Assuming that \(L_{S+1} = O(1)\), and \(S=O(\sqrt{n})\), we have

$$\begin{aligned} L_1 = O\left( \sqrt{n} \sum _{i=1}^S 3^i 2^{db_i}\right) \end{aligned}$$

We now need to pick values \(S,\, b_i\) for the number of stages and the number of bits zeroed at each stage, such that \(\sum _{i=1}^S b_i = n-1\), to minimise \(\sum _{i=1}^S 3^i 2^{d b_i}\).
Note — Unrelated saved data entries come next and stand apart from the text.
# ML estimates for materials that may not exist

NaSrBO3 (P21/c, no. 14); ML-r2SCAN meta-GGA; electron polaron binding: 169 meV
PdFeNbSi (F-43m, no. 216); ML-r2SCAN meta-GGA; rms Fermi velocity: 2.96 ×10⁵ m/s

Properties predicted by machine learning:

a-Al₀.₄₉Si₀.₂₆Ti₀.₂₅O₁.₇₅ by ML-r2SCAN+rVV10 (remark: a learned potential made the glass) => modulus of elasticity 112 GPa
a-Si-N-C (16 at.% N and 10 at.% C, balance Si, 2.502 g/cc) by ML-r2SCAN+rVV10 (remark: a learned potential made the glass) => modulus of elasticity 150 GPa
a-Ni₀.₅₈N₀.₂₁P₀.₂₁ by ML-r2SCAN (remark: a learned potential made the glass; the modulus is about 15% above a fully relaxed glass's) => modulus of elasticity 123 GPa
amorphous Ti59Al41 oxide by ML-r2SCAN+rVV10 (remark: a learned potential made the glass) => modulus of elasticity 140 GPa
a-Pd₀.₆₂N₀.₁₉H₀.₁₄Si₀.₀₅ (1.729 g/cc) by ML-r2SCAN+rVV10 (remark: a learned potential made the glass) => modulus of elasticity 67 GPa
a-Ti₀.₇₇Ge₀.₁₄Bi₀.₀₉O₁.₉₆ by ML-r2SCAN+rVV10 (remark: a learned potential made the glass) => modulus of elasticity 105 GPa
amorphous silicon-nitrogen-hydrogen (68 at.% Si, 25 at.% N and 7 at.% H, 2.383 g/cc) by ML-r2SCAN+rVV10 (remark: a learned potential made the glass) => modulus of elasticity 129 GPa
a-Nb₀.₆₈Hf₀.₂₆Ta₀.₀₆O₂.₃₇ by ML-r2SCAN+rVV10 (remark: a learned potential made the glass) => modulus of elasticity 82 GPa
Cu₀.₅₁Y₀.₃₆Zr₀.₁₃ metallic glass by ML-r2SCAN (remark: a learned potential made the glass; the modulus is about 15% above a fully relaxed glass's) => modulus of elasticity 52.6 GPa
a-Zr₀.₃₉Ta₀.₃₇Zn₀.₁₆Al₀.₀₈O₁.₉₈ by ML-r2SCAN+rVV10 (remark: a learned potential made the glass) => modulus of elasticity 114 GPa
a-Ge₀.₅₂Zr₀.₂₆Sn₀.₂₂Ox by ML-r2SCAN+rVV10 (remark: a learned potential made the glass) => modulus of elasticity 89 GPa
a-H₀.₄Si₀.₃₄W₀.₁₈O₀.₀₈ (2.432 g/cc) by ML-r2SCAN+rVV10 (remark: a learned potential made the glass) => modulus of elasticity 135 GPa
a-Ge₀.₅₅S₀.₃₁P₀.₀₈Si₀.₀₆ by ML-r2SCAN+rVV10 (remark: a learned potential made the glass) => modulus of elasticity 54 GPa
a-Se₀.₄₅Sb₀.₂₅Ge₀.₂₃Al₀.₀₇ by ML-r2SCAN+rVV10 (remark: a learned potential made the glass) => modulus of elasticity 28.8 GPa
a-H₀.₅₄Ti₀.₄₆ (2.347 g/cc) by ML-r2SCAN+rVV10 (remark: a learned potential made the glass) => modulus of elasticity 163 GPa
a-Nb2O5-Ga2O3-Ta2O5-TiO2 (18.2 mol% TiO2, 10.9 mol% Ga2O3 and 10.9 mol% Ta2O5, balance Nb2O5) by ML-r2SCAN+rVV10 (remark: a learned potential made the glass) => modulus of elasticity 74 GPa
amorphous lanthanum aluminum oxynitride (La₀.₆₉Al₀.₃₁O₀.₇₅N₀.₅) by ML-r2SCAN+rVV10 (remark: a learned potential made the glass) => modulus of elasticity 85 GPa
Co₀.₆₅B₀.₂₅Mo₀.₁ metallic glass by ML-r2SCAN (remark: a learned potential made the glass; the modulus is about 15% above a fully relaxed glass's) => modulus of elasticity 198 GPa
amorphous Si35Ta27In26B12 oxide by ML-r2SCAN+rVV10 (remark: a learned potential made the glass) => modulus of elasticity 74 GPa
a-InSnGaOx (In:Sn:Ga = 51:39:10) by ML-r2SCAN+rVV10 (remark: a learned potential made the glass) => modulus of elasticity 117 GPa
a-Ta₀.₉La₀.₁O₂.₄ by ML-r2SCAN+rVV10 (remark: a learned potential made the glass) => modulus of elasticity 88 GPa
amorphous Sb42Sn37S21 oxide by ML-r2SCAN+rVV10 (remark: a learned potential made the glass) => modulus of elasticity 74 GPa
a-Te₀.₇₁Sb₀.₂Si₀.₀₉ by ML-r2SCAN+rVV10 (remark: a learned potential made the glass) => modulus of elasticity 19.2 GPa
a-Zn₀.₄₇Sn₀.₂₄Ge₀.₁₆Mg₀.₁₃O₁.₄ by ML-r2SCAN+rVV10 (remark: a learned potential made the glass) => modulus of elasticity 104 GPa
a-Sn₀.₆Ge₀.₂₅In₀.₁₅O₁.₉₃ by ML-r2SCAN+rVV10 (remark: a learned potential made the glass) => modulus of elasticity 110 GPa
a-Al₀.₄₈Si₀.₂₅Y₀.₁₇B₀.₁O₁.₆₃ by ML-r2SCAN+rVV10 (remark: a learned potential made the glass) => modulus of elasticity 102 GPa
a-Ge₀.₅₃Te₀.₂₈Se₀.₁₉ by ML-r2SCAN+rVV10 (remark: a learned potential made the glass) => modulus of elasticity 32.5 GPa
amorphous Zn40Ge31Hf21Sn8 oxide by ML-r2SCAN+rVV10 (remark: a learned potential made the glass) => modulus of elasticity 100 GPa
amorphous silicon magnesium boron oxynitride (Si₀.₅₄Mg₀.₂₅B₀.₂₁O₀.₅₃₆N₀.₇₄) by ML-r2SCAN+rVV10 (remark: a learned potential made the glass) => modulus of elasticity 147 GPa
a-In₀.₈Mg₀.₂O₁.₄ by ML-r2SCAN+rVV10 (remark: a learned potential made the glass) => modulus of elasticity 112 GPa
a-Sb₀.₃₇Se₀.₃₇Te₀.₂₆ by ML-r2SCAN+rVV10 (remark: a learned potential made the glass) => modulus of elasticity 19.9 GPa
amorphous W84Pb6Ta10 by ML-r2SCAN (remark: a learned potential made the glass; the modulus is about 15% above a fully relaxed glass's) => modulus of elasticity 189 GPa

Approximate values from a learned model for materials that may not exist.

According to ML-r²SCAN+rVV10, a-In32Ge15Te5Se48 (remark: a learned potential made the glass) has a mean bond length of 2.65 Å.

According to ML-DFT-r2SCAN, orthorhombic B4Fe3Ir (Pmm2) has an elastic constant (C66) of 161 GPa.

According to ML-DFT-r2SCAN, triclinic BeCu3S4 (P-1) has an elastic constant (C11) of 118 GPa.

According to ML-DFT-r2SCAN, Y2FeCoIr2Al2 (P-4m2) has a states at Fermi level of 0.40 per eV per atom.

According to ML-DFT-r2SCAN, rhombohedral Bi3InMg8N4Pu4 (R-3m) has a bulk over shear modulus of 1.7.

According to ML-DFT-r2SCAN, rhombohedral CaRh8Y3 (R3m) has a universal anisotropy index of 0.28.

According to ML-DFT-r2SCAN, SrCa7Si16Ru8 (I-42d) has an interband ε2 (1.5 eV) of 17.

According to ML-r²SCAN+rVV10, Fm-3m MgS(100) on P63/mmc CaIn2P2(10-10), fit 2 has a shortest distance across of 2.7 Å.

According to ML-DFT-r2SCAN, a neutral Ag vacancy in ScNi4Ag3 (I4/mmm) has a change of the net moment by a vacancy of 0.00 μB.

At the ML-DFT-HSE06 level, monoclinic La2Si2O7 (lanthanum disilicate) (C2/c) shows a density of 4.6 g/cm³.

At the ML-r²SCAN+rVV10 level, tetragonal In2Se8Zn5 (I-4m2) shows a Young's modulus of 64 GPa.

According to ML-DFT-r2SCAN, FeMnO2 (I41/amd) has a density of 5.5 g/cm³.

At the ML-r²SCAN+rVV10 level, Sc6IrO5 (C2/m) shows a density of 5.9 g/cm³.

According to ML-r²SCAN+rVV10, monoclinic Br3H4NSr (P21) has a distance to the next valence band of 0.01 eV.

At the ML-DFT-r2SCAN level, hexagonal P9UW13 (P-6m2) shows a states at Fermi level of 0.41 per eV per atom.

According to ML-r²SCAN+rVV10 shifted to the HSE06 gap, monoclinic As12Bi2Cs3Sr12Y (P2/m) has a birefringence at long wavelengths of 0.11.

At the ML-DFT-r2SCAN level, orthorhombic Fe6Ge3Hf3Si2 (Cmcm) shows a largest spin moment within a sphere of 2.4 μB.

At the ML-DFT-HSE06 level, monoclinic Cl4F2Na2Sn (C2/m) shows a predicted least direct gap of 4.7 eV.

According to ML-DFT-r2SCAN, orthorhombic Al7CuO14W (Pmc21) (T/K = 300) has an isochoric heat capacity of 2.6 MJ/(m³ K).

At the ML-r²SCAN+rVV10 level, Ra2ClBrF2 (P4mm) shows an electron mass (in the ab plane) of 0.4 m_e.

According to ML-DFT-r2SCAN, Pd2InSb (I-4m2) has a least unscreened plasma energy over polarisations of 4.7 eV.

At the ML-DFT-r2SCAN level, orthorhombic Ba3C2Cr4N6Pt (Cmcm) shows a resistivity times mean free path of 71 ×10⁻¹⁶ Ω m².

At the ML-DFT-r2SCAN level, Hf11TiN16 (P-4) shows a largest shear d of 14 pC/N.

According to ML-r²SCAN+rVV10, tetragonal AgRhTe2 (I-42d) has a Young's modulus of 45 GPa.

ML estimates for real and hypothetical materials (not calculations):

CaCo3GaSi in No. 63 / ML-DFT-r2SCAN / mass per unit volume: 5.7 g/cm3
RaV2O3(PO4)2 in No. 167 / ML-DFT-HSE06 / mass per unit volume: 4.2 g/cm3
RhIr3Si2 in No. 115 / ML-DFT-r2SCAN / mass per unit volume: 14 g/cm3
V6Ru5WS6O15 in Pna21 / ML-r2SCAN+U / mass per unit volume: 6.0 g/cm3
PtCoSi in P-62m / ML-DFT-r2SCAN / mass per unit volume: 12 g/cm3
La2PdZn4Ge3 in No. 115 / ML-DFT-r2SCAN / mass per unit volume: 7.4 g/cm3
LiSc3 in P2/m / ML-DFT-r2SCAN / mass per unit volume: 2.5 g/cm3
ReO3Cl in No. 13 / ML-r2SCAN+rVV10 / mass per unit volume: 4.9 g/cm3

orthorhombic SnCsOF(110) slab (Pna2_1) by ML-r2SCAN => valence band maximum below the vacuum level 3.7 eV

Estimates from a network trained on simulations for known or invented materials (not calculations)

We ran ML-hybrid DFT (HSE06) on Mg3Sn2GeN6 (P21/m) and found that its estimated band gap is 2.48 eV.
When Co(IO3)4 (P21) is calculated with ML-hybrid DFT (HSE06), the estimated band gap is 3.50 eV.
When MnCaSe3 (C2/m) is calculated with ML-hybrid DFT (HSE06), the estimated band gap is 0.06 eV.
When Nb4GeMoS12 (P-31m) is calculated with ML-hybrid DFT (HSE06), the estimated band gap is 0.00 eV.
When GeTeS4 (P-1) is calculated with ML-G0W0 with spin-orbit coupling, the estimated band gap is 2.61 eV.
We ran ML-hybrid DFT (HSE06) on CoPdAs (Pnma) and found that its estimated band gap is 0.00 eV.
When Li2In2OSe3 (Pm) is calculated with ML-HSE06 with spin-orbit coupling, the estimated band gap is 1.88 eV.
When CeRb2S3 (Cmmm) is calculated with ML-hybrid DFT (HSE06), the estimated band gap is 2.17 eV.
When Ta3Nb2VTe12As6S6 (P6322) is calculated with ML-hybrid DFT (HSE06), the estimated band gap is 0.66 eV.
When Ag3Bi7Te12 (I4/mmm) is calculated with ML-hybrid DFT (HSE06), the estimated band gap is 0.16 eV.
We ran ML-hybrid DFT (HSE06) on Ca3Mn8ZnO20 (P-1) and found that its estimated band gap is 3.19 eV.
We ran ML-hybrid DFT (HSE06) on Li6Al3RhSe6S6 (P-4) and found that its estimated band gap is 1.97 eV.
We ran ML-hybrid DFT (HSE06) on Ca5In4H5Cl9 (Pmc21) and found that its estimated band gap is 2.42 eV.
When Cs2CuO2 (P6/mmm) is calculated with ML-hybrid DFT (HSE06), the estimated band gap is 1.72 eV.
When Mg7Zn3O10 (Cmmm) is calculated with ML-hybrid DFT (HSE06), the estimated band gap is 4.58 eV.
We ran ML-hybrid DFT (HSE06) on TlScMo2O8 (P2/c) and found that its estimated band gap is 3.75 eV.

We choose these values to make all the above terms equal to \(2^{c \sqrt{n}}\) for some fixed c, i.e. \(b_i = (c\sqrt{n} - (\log _2 3)i)/d\) (for simplicity ignoring the fact that \(b_i\) has to be rounded to an integer). Relaxing to the constraint \(\sum _i b_i = n\) for simplicity, we obtain \(S c \sqrt{n} - (\log _2 3)S(S+1)/2 = dn\). Hence \(c = d\sqrt{n}/S + (\log _2 3)(S+1)/(2\sqrt{n})\). Minimising this over S, we get that the minimum is found at \(S = \sqrt{2 \log _3 2} \sqrt{dn}\), giving

$$\begin{aligned} c = \frac{\sqrt{d}}{\sqrt{2 \log _3 2}} + \frac{\log _2 3(\sqrt{2 \log _3 2} \sqrt{dn} + 1)}{2 \sqrt{n}} = \sqrt{(2\log _2 3)d} + O(1/\sqrt{n}). \end{aligned}$$

Thus

$$\begin{aligned} L_1 = O(\sqrt{n}\,S \, 2^{(\sqrt{2(\log _2 3)d}+O(1/\sqrt{n}))\sqrt{n}}) = O(n 2^{\sqrt{(2\log _2 3)dn}}) = O(n 2^{1.781\dots \sqrt{dn}}) \end{aligned}$$

as claimed.